The current market is definitely tricky when it comes to making decisions on sustainability which don’t also offer a cost saving. A lot of what we’ve been doing—and want to do—in terms of implementing sustainability initiatives, incurs additional costs that we wouldn’t have had to deal with before. Some sustainability measures reduce costs too, and those are a no-brainer, but when sustainability significantly increases costs, we have to ensure that what it delivers is a marked improvement environmentally.
Having said that, there’s a noticeable shift towards prioritising sustainability discussions across the business. We’re three years into a 10-year journey with science-based targets at the moment, with a definite reduction in Scope 1 and Scope 2 emissions, and a plan for a 55% reduction in our Scope 3 emissions by the end of 2031.

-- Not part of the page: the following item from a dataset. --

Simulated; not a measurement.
{"formula": "Sr4Zn3F14", "space_group": "P-62m", "property": "effective masses", "method": {"name": "r²SCAN without spin–orbit coupling or phonons, as the bare bands' conductivity masses, averaged over each edge's carriers at 300 K", "program": "The DFT code and BoltzTraP2 26.3.1"}, "notes": ["A carrier's mass is the harmonic mean over directions.", "The distance to the next band is the least at one k-point, among the states within 0.1 eV of the edge.", "The remaining notes are on the crystal's structure and ground state.", "The gap of a halide in r²SCAN is typically 25 to 35% too narrow, by our tests."], "caution": "Some of these results are doubtful; see the notes after them.", "structure": {"cell": {"a": 6.763, "c": 7.115}, "sites": [["Sr", "2c", "1/3", "2/3", 0], ["Sr", "2e", 0, 0, 0.2382], ["Zn", "3g", 0.4582, 0, 0.5], ["F", "2d", "1/3", "2/3", 0.5], ["F", "3f", 0.7333, 0, 0], ["F", "3g", 0.7586, 0, 0.5], ["F", "6i", 0.3903, 0, 0.2325]], "relaxed_in": "r²SCAN", "starting_structure": "a measured one from the Crystallography Open Database"}, "values": {"electron_mass_mₑ": 0.58, "electron_masses_by_direction_mₑ": {"in the ab plane": 0.56, "along c": 0.64}, "electron_density_of_states_mass_mₑ": 0.58, "effective_density_of_conduction_states_at_300_K_per_cm3": 1.1e+19, "conduction_bottom_at": "Γ", "distance_to_the_next_conduction_band_eV": 2.77, "hole_mass_mₑ": 14, "hole_masses_by_direction_mₑ": {"in the ab plane": 16, "along c": 12}, "hole_density_of_states_mass_mₑ": 21, "effective_density_of_valence_states_at_300_K_per_cm3": 2.4e+21, "valence_top_at": "L", "distance_to_the_next_valence_band_eV": 0.0}, "ground_state": {"method": "r²SCAN", "program": "dft", "energy_above_hull_meV_per_atom": 6, "magnetic_order": "none"}, "notes_on_the_results": {"notes": ["The remaining notes are on the crystal's structure and ground state.", "The crystal's relaxation began in space group Cm with 21 atoms in the primitive cell, and ended within 0.03 Å of the higher symmetry of space group P-62m."], "on_the_method": {"known_error": "We have no test on bands as narrow as its holes', whose masses depend strongly on the functional, and whose real carriers often hop as small polarons, while in our tests the electrons' masses of 12 semiconductors were 8% off HSE06's."}}, "run_times": {"this_property": ["r²SCAN single point with band energies, 5 runs (21 atoms, 36 k-points): from 18 s (bands at 55 k-points) to 76 s (bands at 320 k-points) on 16 vCPUs, summing to 3.8 min.", "BoltzTraP2, band interpolation and Boltzmann transport (21 atoms, 4 bands, 442 irreducible k-points): 5 s on 4 vCPUs (Intel Xeon).", "Together these used 61 vCPU-minutes."]}}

In order to implement these targets, we’ve been working on financial modelling. The easiest and most known way to make a change right away is by switching to more recycled fibres throughout our supply chain—from product to packaging. Being able to model future carbon costs helps us work out how and when to make changes in a measured way to our margins while making the most effective impact on our environmental outcomes.
It’s also about working with the right partners and building really strategic partnerships across our supplier base. We have so many common goals, our goal will likely also be our suppliers’ goals, so we want to work with the right people in a really strategic way.
How have your suppliers responded to your sustainability initiatives, and are you finding it challenging to source sustainable solutions?
We are keen to introduce recycled materials. We’re seeing rapid progress being made and relatively little impact operationally. What’s more challenging for us as a business is logistics and final mile solutions, where EVs aren’t always providing what we need. We’re also struggling more with our hard good products, where recycled replacements for silicone and PVC, for example, are often much more carbon intensive.
What would you flag as the most unexpected challenge around your sustainability efforts?
One of our biggest challenges for our business are adult toys. They’re a niche area of sustainability, so not as easy to make material swaps for. Then at the end of life, closing the loop and disposing of those products is more challenging. We’re looking for greater innovation in this sector to help us make meaningful change.
Another challenge we encounter in the supply chain is data management. Collecting, managing, validating, and reporting information consistently across various aspects of our operations presents a huge task. The wider retail industry grapples with similar issues, and it would be useful to understand how others are addressing this challenge too. It’s not something you want to risk getting wrong, because it forms the basis for decision-making and benchmarking.